The Cabin in the Woods ends with a deliriously apocalyptic Grand Guignol in which just about every ghoulie that’s ever appeared in a horror movie is released from a subterranean prison to wreak bloody mayhem on their captors. But Joss Whedon and Drew Goddard were hardly the first to conceive of a finale of that kind, and on that kind of massive scale. The 1988 horror yarn Waxwork ends with a band of hunters—including Valley Girl’s Deborah Foreman and Gremlins star Zach Galligan—facing off against a slew of vampires, werewolves, mummies, zombies, even an Audrey II-like man-eating plant in a wax museum-set battle royale over the fate of mankind.
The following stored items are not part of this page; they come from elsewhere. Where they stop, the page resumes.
| crystal | space group | case | theory | remark | result |
|---|---|---|---|---|---|
| O impurity in Al at T = 800 K | - | - | ML-DFT (r2SCAN) | - | intergranular segregation free energy -0.30 eV |
| IrPt2Cu | R-3m, #166 | - | ML-hybrid DFT (HSE06) | - | estimated Eg 0.00 eV |
| Tl3Ba2NpS6 | C2/m, #12 | - | ML-r2SCAN+rVV10 | - | electron effective mass m* 7.1 m₀ |
| V (110) bonded to YAlO3 (100) | - | - | ML-r2SCAN+rVV10 with HSE06 band edges | - | n-SBH 2.53 eV |
| Mg2InO4 | P1, #1 | (011) surface plane, from the bulk band edges | ML-hybrid DFT (HSE06) | - | ionization energy 6.61 eV |
| monolayer ZrSe3 contacted by Ni (100) | - | - | ML-r2SCAN+rVV10 with HSE06 band edges | this method failed a lab check | n-SBH 0.17 eV |
| CoAl (110) bonded to La-ended La2SiO5 (010) | - | - | ML-r2SCAN+rVV10 with HSE06 band edges | - | n-SBH 2.35 eV |
| monolayer BiOBr contacted by Cu3Au (111) | - | - | ML-r2SCAN+rVV10 with HSE06 band edges | this method failed a lab check | n-SBH -0.33 eV |
| IrGa/GaN (10-10) stack | - | - | ML-r2SCAN with HSE06 band edges | this method failed a lab check | n-SBH 1.05 eV |
| Ca2MnSb2 | P213, #198 | Si_Sb | ML-hybrid DFT (HSE06) | further charges may be stable | donor level (+1/0) above Ev 0.01 eV |
| PdGa5/GaP (100) stack | - | - | ML-DFT (r2SCAN) | - | interfacial energy 0.66 J m⁻² |
| MgSnB2PN5 | P21, #4 | - | ML-DFT (r2SCAN) | - | low-frequency dielectric constant 11.0 |
| amorphous Sn20.7Si7.2Ga6.5O65.6 | - | - | ML-r2SCAN+rVV10 | a learned potential made the glass | formation energy -2.00 eV atom⁻¹ |
| YZn3Si | I4mm | - | ML-DFT (r2SCAN) | - | incompressibility 95 GPa |
| LaInS3 | Pnma | Sm on La's site | ML-r2SCAN with HSE06 band edges | further charges may be stable; 4f levels left out | donor level (+1/0) above Ev 0.01 eV |
| BaGeTe4 | P4/nbm, #125 | - | ML-r2SCAN and r2SCAN+rVV10 | - | low-frequency dielectric constant 15.5 |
Estimates, from a fitted model

Columns: ML-estimated high-frequency relative permittivity; ML-estimated shear modulus μ [GPa]; ML-estimated modulus of compression [GPa]; ML-estimated point of fusion [K]
I₃ZnGaO₇, 4.3, 24.9, 46.6, 920
Te₂Zn₀.₉Hg₀.₁ (space group I4/mcm, No. 140), 13, 20.5, 41.4, 960
Fe₃Ho₃Nd₂SO₁₅, 4.2, 59, 146, 1700
Mg₂Si₀.₂₅Ge₀.₇₅, 14, 47.2, 54, 1300
Co₃SF₁₂, 2.0, 19.8, 34.2, 690
CrN₂, 17, 255, 332, 1900
Nd₁.₈Eu₀.₂Mn₃Sb₄S₁₂ (space group C2/m, No. 12), 10, 24.8, 47.5, 1200
Ag₁.₉₉Te₀.₆Se₀.₄, 12, 14.3, 59, 1100
NaSrF3, 1.9, 30.0, 55, 1300
PbZn₀.₀₂Ni₀.₉₈O₂.₉₃, 6.8, 58, 156, 1400
EuBr₂, 3.3, 12.5, 28.8, 1000
BaCu2SnO4, 4.3, 30.3, 80, 1400
CBr₂ (space group P6₃/mmc, No. 194), 3.7, 5.4, 9.2, 350
In0.54Ge0.46Te, 19, 16.6, 32.1, 820
BeY2S4, 5.5, 31.2, 72, 1700
TaEuO₄, 4.4, 75, 170, 2200
Sb₂SeSn₂O₄, 8, 28.9, 55, 1100
ZnBa₄Te₃O₁₂, 4.1, 37.2, 82, 1500
MgAs₂, 9, 19.6, 41.1, 1000
TaI₅, 6.6, 7.1, 11.2, 660
Cl11Cr2Cs5, 2.8, 6.9, 14.0, 900
Zn3SnTeSe7, 7.9, 17.7, 32.6, 980
Al₀.₇Bi₀.₃CuSe₂, 8, 21.9, 53, 1100
Ge3(EuO3)4 (space group I-43d), 3.7, 53, 124, 1900
S₀.₁Mg₁.₉Sn, 16, 27.4, 42.2, 1000
Mn₃SrO₇, 5.1, 50, 90, 1600
ZnPr₂O₄, 4.5, 58, 129, 1900
PrCaSbO, 9, 34.4, 67, 2000
Sc₂La₄O₉, 4.2, 64, 140, 2500
Hg₄KOF₇, 3.0, 15.4, 66, 800
KO₀.₀₄Cl₀.₉₆, 2.2, 9.3, 18.4, 980
Fe₄P₁₂Pd, 19, 122, 158, 1400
Task: estimate the ML-r2SCAN result for CaTiF6 (P6/mmm).
Answer: ε∞ (r2SCAN) 2.05

Task: estimate the ML-r2SCAN+rVV10 result for P-3m1 Er2O2Se (0001) covered by Cmcm Ta3N5 (110), fit 2 (remark: this method failed a lab check).
Answer: interfacial work of separation 1.52 J m-2

Task: estimate the ML-r2SCAN with HSE06 band edges result for N incorporated on the P sublattice in Ag4ZnP12 (P2_1/c) (remark: further charges may be stable).
Answer: trap level Et − Ev (-/0) 1.24 eV

Task: estimate the ML-r2SCAN+rVV10 result for amorphous Ta66As23Si11 oxide (remark: a learned potential made the glass).
Answer: mass density 6.16 g/cm^3

Task: estimate the ML-BEEF-vdW, on RPBE's structures result for the (10-10) Ca2LuS3 surface (P-3m1).
Answer: BEEF-vdW-computed energy of adsorption for OH -2.40 eV

Task: estimate the ML-r2SCAN with hybrid band edges result for amorphous Si0.7Zn0.3O1.7 in contact with GaN (remark: a learned potential made the glass; this method failed a lab check).
Answer: conduction band discontinuity ΔEc (positive if higher in the insulator) 2.64 eV

Task: estimate the ML-r2SCAN+rVV10 with HSE06 band edges result for P4_2/mnm IrO2 (100) on a Cmc2_1 Si2N2O (010) substrate (remark: this method failed a lab check).
Answer: n-type Schottky barrier height 5.00 eV

Task: estimate the ML-r2SCAN result for ordered YGa1.5Al1.5 (Pmmm).
Answer: predicted VBM–CBM gap 0.00 eV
Approximate values from a learned model for known or invented materials (not simulated directly)

[an ML model of the study of a defect (r2SCAN, against HSE06's band edges)] cesium dysprosium magnesium selenide (CsDyMgSe3) in Cmcm, #63, As substituting for Se (remark: further charges may be stable): E_form (mid-gap Fermi level, growth conditions favoring the defect) = 0.77 eV
[an ML model of the study of a defect (r2SCAN, against HSE06's band edges)] barium oxide (BaO) in P6_3/mmc, #194, interstitial Al (remark: further charges may be stable): E_form (mid-gap Fermi level, growth conditions favoring the defect) = 0.95 eV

ML-DFT (r2SCAN) gives N in Al at 900 K a free energy of segregation to grain boundaries of -0.31 eV.
ML-DFT (r2SCAN) gives Sr2PdAg3Sn4 (space group P21/m) a plasma frequency of 4.82 eV.
ML-r2SCAN+rVV10 gives I41/a SrWO4(001) with a Fm-3m ErAs(100) overlayer (remark: this method failed a lab check) a work of separation of 0.92 J/m².
ML-r2SCAN with hybrid band edges gives InSb with an amorphous B0.7Mg0.3O1.35 overlayer (remark: a learned potential made the glass; this method failed a lab check) an electron barrier of 4.59 eV.
ML-r2SCAN+D3 gives amorphous As0.39Sb0.09Se0.52 (remark: a learned potential made the glass) a predicted gap without tail states of 1.60 eV.
ML-DFT (r2SCAN) predicts that amorphous Si0.51Sr0.34Ta0.15O1.74 (remark: a learned potential made the glass) has a predicted gap with tail states of 4.14 eV.
ML-r2SCAN+rVV10 predicts that the (10-10) surface of MgHgSbS2 (space group P3m1) has a surface energy of 0.40 J/m².
ML-DFT (r2SCAN) gives Th3HfO8 (space group P21/c) an electronic permittivity by r2SCAN of 4.54.
ML-HSE06 with spin–orbit coupling predicts that an In0.625Ga0.375As/In0.25Al0.75As0.5Sb0.5 heterostructure, (110) orientation, at the in-plane lattice constant of InP (remark: this method failed a lab check) has an electron barrier from the first layer into the second of 0.93 eV.
ML-r2SCAN+rVV10 gives R-3c Al2O3(0001) with a Pm-3m LaZn(100) overlayer, fit 2 (remark: this method failed a lab check) a work of separation of 1.99 J/m².
ML-DFT (r2SCAN) gives Sc2Zr6Ga3C4Br (space group P-6m2) a shear modulus of 84 GPa.
ML-DFT (r2SCAN) gives amorphous Sb0.6Te0.25Se0.15 (remark: a learned potential made the glass) a static dielectric constant of 41.8.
- Hg2Cd2ZnTe5 (C2): ML-HSE predicted E_gap 0.98 eV
- Y4Pt3Ga (Pmm2): ML-r²SCAN K0 97 GPa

Neural-network predictions for real and hypothetical materials:

Compound  Symmetry  Method  Distance to the next conduction band of its spin [eV]
CuPtUO6  P42nm  ML-r²SCAN  0.01
Ca8Zn12Cr5S5N20  P-1  ML-r2SCAN+rVV10  0.05
C6H12CrP2O8  Fdd2  ML-r2SCAN+rVV10  0.00
Ti3MnSr4O12  #166  ML-r2SCAN+U  0.00
WNiSrBaO6  #15  ML-r2SCAN+U  0.02
MnCaCs8F12  #84  ML-r2SCAN+U  0.61
RaNi2P2O8  #148  ML-r2SCAN+U  0.02
MoLiNaCl6  #163  ML-r2SCAN+U  0.02
FeTe2O8  #12  ML-r2SCAN+U+rVV10  0.97
ScEuLa2O4F4  #25  ML-r²SCAN  1.93
Mo3Fe3TmBa2O15  #42  ML-r2SCAN+U  0.05
Ca3MoNb2Ti2O12  P1  ML-r2SCAN+U  0.07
| Crystal | Symmetry | Theory | Remark | Result |
|---|---|---|---|---|
| YCo3Ga2 | P6/mmm | ML-DFT-r2SCAN | - | Drude plasma frequency 3.01 eV |
| O6 Pa2 Pb1 | P3̄m1, no. 164 | ML-DFT-r2SCAN | - | predicted Eg 2.52 eV |
| crystalline Hf3MoC4 on amorphous HfO2 | - | ML-DFT-r2SCAN | a learned potential made the glass; this method failed a lab check | effective metal work function 4.12 eV |
| a-Al₃₇Se₆₃ (at.%) | - | ML-r²SCAN with HSE06's shift | a learned potential made the glass; this method failed a lab check | predicted Tauc gap energy ET 2.71 eV |
| Ba2Nd2Cu2Ti2O11 | P4/mmm | ML-DFT-r2SCAN | - | electron effective mass m* 1.03 mₑ |
| interface between Sc₀.₈Ta₀.₂S₁.₇ and SiGe₃ | - | ML-r²SCAN with hybrid band edges | a learned potential made the glass; this method failed a lab check | electron injection barrier 1.21 eV |
| Cd1 H2 O7 Ta2 | Amm2, no. 38 | ML-r²SCAN+rVV10 | - | predicted Eg 2.95 eV |
| interface between Al₀.₆Ta₀.₄O₁.₉ and 1L-MoTe₂ | - | ML-r²SCAN with hybrid band edges | a learned potential made the glass; this method failed a lab check | electron injection barrier 1.07 eV |
| Nb1 Ni2 S5 | I4/mmm, no. 139 | ML-DFT-r2SCAN | - | bulk modulus 62 GPa |
| C4 Cu1 N4 Ni1 | Cmcm, no. 63 | ML-DFT-HSE06 | - | high-frequency dielectric constant 2.97 |
| a-(SiO₂)₀.₆₁₁(SrO)₀.₃₅₂(Al₂O₃)₀.₀₃₆ | - | ML-DFT-r2SCAN | a learned potential made the glass | εs 7.6 |
| CsRbCo2Cl6 | C2/c | ML-r²SCAN+U+rVV10 | - | predicted Eg 3.47 eV |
PtCo2 [Pnnm] was studied in ML-r²SCAN, where its plasma energy ħω_p equals 5.9 eV.
Within ML-r²SCAN, Rh$_5$Ba$_{12}$ [I4/m, #87] is found to have a plasma energy ħω_p of 1.8 eV.
Within ML-r2SCAN+rVV10, Bi$_2$Au$_2$Y [I4/mmm, #139] is found to have a plasma energy ħω_p of 4.9 eV.
Cu$_3$PdSc$_4$ [P4/mmm, #123] was studied in ML-r²SCAN, where its plasma energy ħω_p equals 5.2 eV.
Ir$_3$LaC [Pm-3m, #221] was studied in ML-r²SCAN, where its plasma energy ħω_p equals 3.5 eV.
BaAg2Au3 [Cmcm] was studied in ML-r²SCAN, where its plasma energy ħω_p equals 3.8 eV.
Within ML-r²SCAN, Y$_3$S$_4$ [C2/m, #12] is found to have a plasma energy ħω_p of 3.1 eV.
Ca$_6$Ti$_3$AsPd$_5$ [P4$_2$mc, #105] was studied in ML-r²SCAN, where its plasma energy ħω_p equals 2.0 eV.
HfZr12Bi3 [Pmmm] was studied in ML-r²SCAN, where its plasma energy ħω_p equals 2.4 eV.
Within ML-r²SCAN, InAg$_2$Sr$_5$ [I4/mcm, #140] is found to have a plasma energy ħω_p of 2.1 eV.
WInSc$_2$C [P4/mmm, #123] was studied in ML-r²SCAN, where its plasma energy ħω_p equals 3.7 eV.
CoFe$_2$As [P3, #143] was studied in ML-r²SCAN, where its plasma energy ħω_p equals 2.6 eV.
Within ML-r²SCAN, SnIrRhSc [I-4m2, #119] is found to have a plasma energy ħω_p of 5.0 eV.
YIn4B4 [P42/nmc] was studied in ML-r²SCAN, where its plasma energy ħω_p equals 4.7 eV.
Within ML-r²SCAN, Pt$_2$Cu$_3$ZnSc$_4$Y$_2$ [Pmmm, #47] is found to have a plasma energy ħω_p of 3.7 eV.
Within ML-r²SCAN, IrRh$_5$Cr$_6$ [Immm, #71] is found to have a plasma energy ħω_p of 4.3 eV.
Ga3Co6Cu14W3 [I-4m2] was studied in ML-r²SCAN, where its plasma energy ħω_p equals 2.7 eV.
Within ML-r²SCAN, Sc4TaN5 [Immm] is found to have a r2SCAN plasma frequency of 4.5 eV.
Ca2Au3In5 [Cmc21] was studied in ML-r²SCAN, where its plasma energy ħω_p equals 4.0 eV.
ZnAuCuNb [P4mm, #99] was studied in ML-r²SCAN, where its plasma energy ħω_p equals 6.3 eV.
Within ML-r2SCAN, from the Fermi surface, SnNiPd$_2$ [P-42$_1$m, #113] is found to have a ⟨ω$_p$⟩ of 3.1 eV.
Within ML-r²SCAN, Al$_3$ZnRu [I4mm, #107] is found to have a plasma energy ħω_p of 4.3 eV.
Within ML-r2SCAN, from the Fermi surface, Dy$_3$Sb$_2$Se [Immm, #71] is found to have a ⟨ω$_p$⟩ of 3.9 eV.
Al$_4$Ni$_5$Ge [P4/m, #83] was studied in ML-r²SCAN, where its plasma energy ħω_p equals 5.7 eV.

Estimates, from a fitted model

Columns: ML-estimated heat of formation [eV/atom]; ML-estimated average atomic volume [Å³ per atom]
PbS2 | -0.36, 23.6
Na3GdTl3I9Br6 | -1.03, 38.7
Bi2S0.9Te2.1 | -0.21, 31.7
SrBr | -1.88, 33.7
I4_1/amd NbN4 | -0.01, 10.94
Zn2SeH2Tl5 | 0.02, 22.8
EuFe3Cl11 | -1.39, 25.0
TaBr | -0.63, 24.0
Yb3Te4 | -1.56, 31.8
Al4Ge3 | -0.08, 20.2
VCl5 | -1.08, 26.2
Nd13H6S12 | -1.90, 20.2
LaSbO4 | -2.67, 14.29
H4In6O11 | -1.66, 10.54
Ni3MoO6 | -1.56, 10.37
GdO2 | -3.28, 13.23
TaAg4 | 0.18, 16.90
Ag1.99Te0.5O0.5 | -0.22, 18.72
CoAu2 | 0.09, 15.07
I4/mmm CrH2 | -0.05, 6.77
Na3SbH8O7 | -1.32, 10.35
Sr2Pr2TiO7 | -3.53, 14.46
Ho3SbS3 | -1.98, 25.2
ZrTi2Pd | -0.40, 17.82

H10C16N [P31] by ML-HSE06 -> predicted band gap 0.8 eV
LiSr₃OsO₆ [C2, #5] by ML-HSE06 -> predicted band gap 2.8 eV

Approximate values from a learned model for real and hypothetical materials (not first-principles results).

In₃Ni₂Ti₃ (P6̄2m) by ML-r2SCAN => shear modulus μ 64 GPa
Na2LiSbS4 (Pca21) by ML-r2SCAN+rVV10 => shear modulus μ 10.8 GPa
AuAgPd₆ (P4/mmm) by ML-r2SCAN => shear modulus μ 45.4 GPa
MgBaSi₄ (P3̄m1) by ML-r2SCAN => shear modulus μ 39.1 GPa
WTa₂Ra₄O₁₂ (R3m) by ML-r2SCAN+rVV10 => shear modulus μ 65 GPa
Rh₂CuLaB (I4₁/acd) by ML-r2SCAN => shear modulus μ 48.4 GPa
Al₃GeSe₂ (P3m1) by ML-r2SCAN => shear modulus μ 16.1 GPa
Ti₂HfK₆Se₃S₆ (Cmcm) by ML-r2SCAN+rVV10 => shear modulus μ 12.3 GPa
AgPt₆W (P4/mmm) by ML-r2SCAN => shear modulus μ 89 GPa
Ti2VMo2 (R-3m) by ML-r2SCAN => shear modulus μ 55 GPa
GaZnHf (P6̄m2) by ML-r2SCAN => shear modulus μ 85 GPa
Li4Pb3Cu3Nb2O16 (Cm) by ML-r2SCAN+U => shear modulus μ 50 GPa
Ru₂Ag₂O₇ (C2/m) by ML-r2SCAN => shear modulus μ 14.7 GPa
WInTiB₆ (P6̄m2) by ML-r2SCAN => shear modulus μ 121 GPa
Al₆Cu₆Sc (Immm) by ML-r2SCAN => shear modulus μ 83 GPa
Ru₆Pd₃Co₂Zn₁₂Al (P4/mmm) by ML-r2SCAN => shear modulus μ 73 GPa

According to ML-DFT-HSE06, substitutional Sn on the Ga site in hexagonal GaN (space group P6$_3$mc, no. 186) (remark: further charges may be stable) has an E(+1/0) - E$_{VBM}$ of 3.20 eV. According to ML-r²SCAN with HSE06 band edges, substitutional Ga on the Cd site in rhombohedral Cd$_4$ZnTe$_2$Se$_3$ (space group R3m, no. 160) (remark: further charges may be stable) has an E(+1/0) - E$_{VBM}$ of 1.09 eV. At the ML-DFT-HSE06 level, Cs on Cd's site in CsCd2AsTe (space group P4/mmm) (remark: further charges may be stable) shows an E(+1/0) - E$_{VBM}$ of 0.34 eV. According to ML-r²SCAN with HSE06 band edges, La on Ba's site in Ba3ZnNb2O9 (space group P-3m1) (remark: further charges may be stable) has an E(+1/0) - E$_{VBM}$ of 4.03 eV. At the ML-r²SCAN with HSE06 band edges level, an O interstitial in rhombohedral NpOBr (space group R-3m, no. 166) (remark: further charges may be stable) shows an E(+1/0) - E$_{VBM}$ of 0.38 eV. According to ML-r²SCAN+rVV10 with HSE06 band edges, substitutional N on the S site in orthorhombic Sc$_2$HfS$_5$ (space group Cmcm, no. 63) (remark: further charges may be stable) has an E(+1/0) - E$_{VBM}$ of 0.13 eV. According to ML-r²SCAN with HSE06 band edges, a vacant N site in orthorhombic Mg$_2$GaVN$_4$ (space group Pmn2$_1$, no. 31) (remark: further charges may be stable) has an E(+1/0) - E$_{VBM}$ of 2.37 eV. According to ML-DFT-HSE06, a Li interstitial in orthorhombic LiCaP (space group Pnma, no. 62) (remark: further charges may be stable) has an E(+1/0) - E$_{VBM}$ of 1.70 eV. According to ML-DD-RSH-CAM, Pm on Hg's site in Hg2CdS3 (space group C2) (remark: further charges may be stable; 4f levels left out) has an E(+1/0) - E$_{VBM}$ of 2.29 eV. According to ML-r²SCAN with HSE06 band edges, substitutional F on the O site in monoclinic NaErO$_2$ (space group C2/c, no. 15) (remark: further charges may be stable; 4f levels left out) has an E(+1/0) - E$_{VBM}$ of 5.66 eV. At the ML-r²SCAN+rVV10 with HSE06 band edges level, a Ra interstitial in monoclinic RaCr$_2$O$_4$ (space group C2/m, no. 12) (remark: further charges may be stable) shows an E(+1/0) - E$_{VBM}$ of 3.57 eV. At the ML-DFT-HSE06 level, substitutional Hf on the Al site in rhombohedral Al$_2$O$_3$ (space group R-3c, no. 167) (remark: further charges may be stable) shows an E(+1/0) - E$_{VBM}$ of 6.98 eV. At the ML-r²SCAN with HSE06 band edges level, substitutional Sm on the Cu site in hexagonal CuAlO$_2$ (space group P6$_3$/mmc, no. 194) (remark: further charges may be stable; 4f levels left out) shows an E(+1/0) - E$_{VBM}$ of 2.94 eV. According to ML-DFT-HSE06, a Tl interstitial in monoclinic Tl$_3$PuS$_3$ (space group P2$_1$/m, no. 11) (remark: further charges may be stable) has an E(+1/0) - E$_{VBM}$ of 1.20 eV. At the ML-DD-RSH-CAM level, Al on the P site in orthorhombic InAl$_2$P$_3$ (space group Pmm2, no. 25) (remark: further charges may be stable) shows an E(+1/0) - E$_{VBM}$ of 1.04 eV. According to ML-DFT-HSE06, Nb on Zr's site in Ca2ZrTiSi2O10 (space group P-1) (remark: further charges may be stable) has an E(+1/0) - E$_{VBM}$ of 3.95 eV.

{"formula": "HgSr3F8", "sg": "Pm-3m", "case": "O on F's site", "xc": "ML-HSE06", "remark": "further charges may be stable", "donor ionization energy (+/0) [eV]": 4.2}
{"formula": "HfF4", "sg": "#14", "case": "vacancy on the F sublattice", "xc": "ML-HSE06", "remark": "further charges may be stable", "donor ionization energy (+/0) [eV]": 1.5}
{"formula": "CuCaAsF", "sg": "#129", "case": "As-on-F antisite defect", "xc": "ML-HSE06", "remark": "further charges may be stable", "donor ionization energy (+/0) [eV]": 0.9}
{"formula": "Cd5SeS4", "sg": "R3m", "case": "In on Cd's site", "xc": "ML-r²SCAN+rVV10 with HSE06 band edges", "remark": "further charges may be stable", "donor ionization energy (+/0) [eV]": 0.0}
{"formula": "GeW2O8", "sg": "P213", "case": "N on O's site", "xc": "ML-HSE06", "remark": "further charges may be stable", "donor ionization energy (+/0) [eV]": 3.8}
{"formula": "Au2TiSr6Se4O19", "sg": "#59", "case": "O self-interstitial", "xc": "ML-HSE06", "remark": "further charges may be stable", "donor ionization energy (+/0) [eV]": 2.9}
{"formula": "Zn3Sb2As4", "sg": "#14", "case": "vacancy on the Zn sublattice", "xc": "ML-r²SCAN+rVV10 with HSE06 band edges", "remark": "further charges may be stable", "donor ionization energy (+/0) [eV]": 0.9}
{"formula": "Pb2Ti3O8", "sg": "C2/m", "case": "interstitial H", "xc": "ML-HSE06", "remark": "further charges may be stable", "donor ionization energy (+/0) [eV]": 0.4}
{"formula": "Mg2CdTeSe2", "sg": "P63mc", "case": "Mn on Te's site", "xc": "ML-HSE06", "remark": "further charges may be stable", "donor ionization energy (+/0) [eV]": 1.4}
{"formula": "InAgTe2", "sg": "#122", "case": "Ag self-interstitial", "xc": "ML-DD-RSH-CAM", "remark": "further charges may be stable", "donor ionization energy (+/0) [eV]": 0.0}
{"formula": "CaGa2O4", "sg": "P21/c", "case": "Ga on Ca's site", "xc": "ML-r²SCAN with HSE06 band edges", "remark": "further charges may be stable", "donor ionization energy (+/0) [eV]": 1.2}
{"formula": "AlInCa3O6", "sg": "#160", "case": "In-on-Ca antisite defect", "xc": "ML-r²SCAN with HSE06 band edges", "remark": "further charges may be stable", "donor ionization energy (+/0) [eV]": 0.6}
{"formula": "ZrCaGe2O7", "sg": "#5", "case": "N on the O site", "xc": "ML-HSE06", "remark": "further charges may be stable", "donor ionization energy (+/0) [eV]": 4.3}
{"formula": "SnCdAg2Se2S2", "sg": "#42", "case": "H in an interstitial position", "xc": "ML-r²SCAN+rVV10 with HSE06 band edges", "remark": "further charges may be stable", "donor ionization energy (+/0) [eV]": 0.0}
{"formula": "Be2CaSb2", "sg": "#164", "case": "Be-on-Sb antisite defect", "xc": "ML-DD-RSH-CAM", "remark": "further charges may be stable", "donor ionization energy (+/0) [eV]": 0.6}
{"formula": "Zn4BaSe5", "sg": "#160", "case": "Se self-interstitial", "xc": "ML-HSE06", "remark": "further charges may be stable", "donor ionization energy (+/0) [eV]": 1.7}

Rh3Zr7 [Im-3m], V_Zr^×, Zr-rich conditions by ML-DFT (r2SCAN) → formation energy 2.07 eV
AgCuInGaTe4 [I-4], F_i by an ML model of the study of a defect (r²SCAN+rVV10, against HSE06's band edges) (remark: further charges may be stable) → defect's formation energy in mid-gap, under the growth that favours it 0.88 eV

- orthorhombic Y2Sc3Zn5Ga5 (Ima2): ML-r²SCAN R(650 nm) 56 %
- hexagonal La6Al2Ge (P-62m): ML-r²SCAN R(650 nm) 61 %
- rhombohedral Sr2Zr6GaZn (R-3m): ML-r²SCAN R(650 nm) 55 %
- rhombohedral Sc3Pt4Ga (R-3m): ML-r²SCAN R(650 nm) 68 %
- V3Ni (Fm-3m): ML-r²SCAN R(650 nm) 65 %
- tetragonal ZrCuNiSi2 (I4/mmm): ML-r²SCAN R(650 nm) 51 %
- Na4Pd2Rh3O3 (P63/mmc): ML-r²SCAN R(650 nm) 48 %
- tetragonal SrYGe3 (I4mm): ML-r²SCAN R(650 nm) 53 %
- ScGa2Te4 (P-42m): ML-r2SCAN+rVV10 R(650 nm) 27 %
- orthorhombic Y3Ir2Zn2 (Cmmm): ML-r²SCAN R(650 nm) 56 %
- tetragonal ZrPtIn2 (P4/mmm): ML-r²SCAN R(650 nm) 51 %
- orthorhombic Ti4BiIr3Pd2Rh2 (Pmma): ML-r²SCAN R(650 nm) 55 %
- tetragonal HfCr9Zn2 (P4/mmm): ML-r²SCAN R(650 nm) 52 %
- CaPd3Sn2 (C2/c): ML-r2SCAN+rVV10 R(650 nm) 58 %
- monoclinic Ti2CuHfC (C2): ML-r²SCAN R(650 nm) 49 %
- rhombohedral Rh6Bi (R-3m): ML-r²SCAN R(650 nm) 72 %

Notwithstanding a very-’80s proliferation of cheesy one-liners before the heroes dispatch the various villains, this finale exudes a similar no-holds-barred spirit that the climax of The Cabin in the Woods would tap into 23 years later, albeit with a bigger budget and even less abandon.

For me, The Cabin in the Woods was condescending in its deconstruction of horror conventions, wrapped in a smart-ass concept—a government agency presiding over the fates of a bunch of innocent cabin-dwellers, not unlike filmmakers trying to come up with an audience-savvy product—that eventually turned its contempt toward the audience, supposedly for uncritically eating up this crap without desiring more from their entertainment. Waxwork isn’t nearly as clever, to be sure, and its execution is at times clumsy, especially with its wobbly sorta-campy tone. (The broad caricatures and cheesy acting in the film’s first 15 minutes alone are cringe-inducing.) But for all its shakiness and obvious low budget, Anthony Hickox’s film does at least display a sincere love for the horror classics to which it pays tribute, even going so far as to shoot a Night of the Living Dead-inspired sequence in black and white to match its source material. In other words, Waxwork is thankfully free of Whedon and Goddard’s smugness.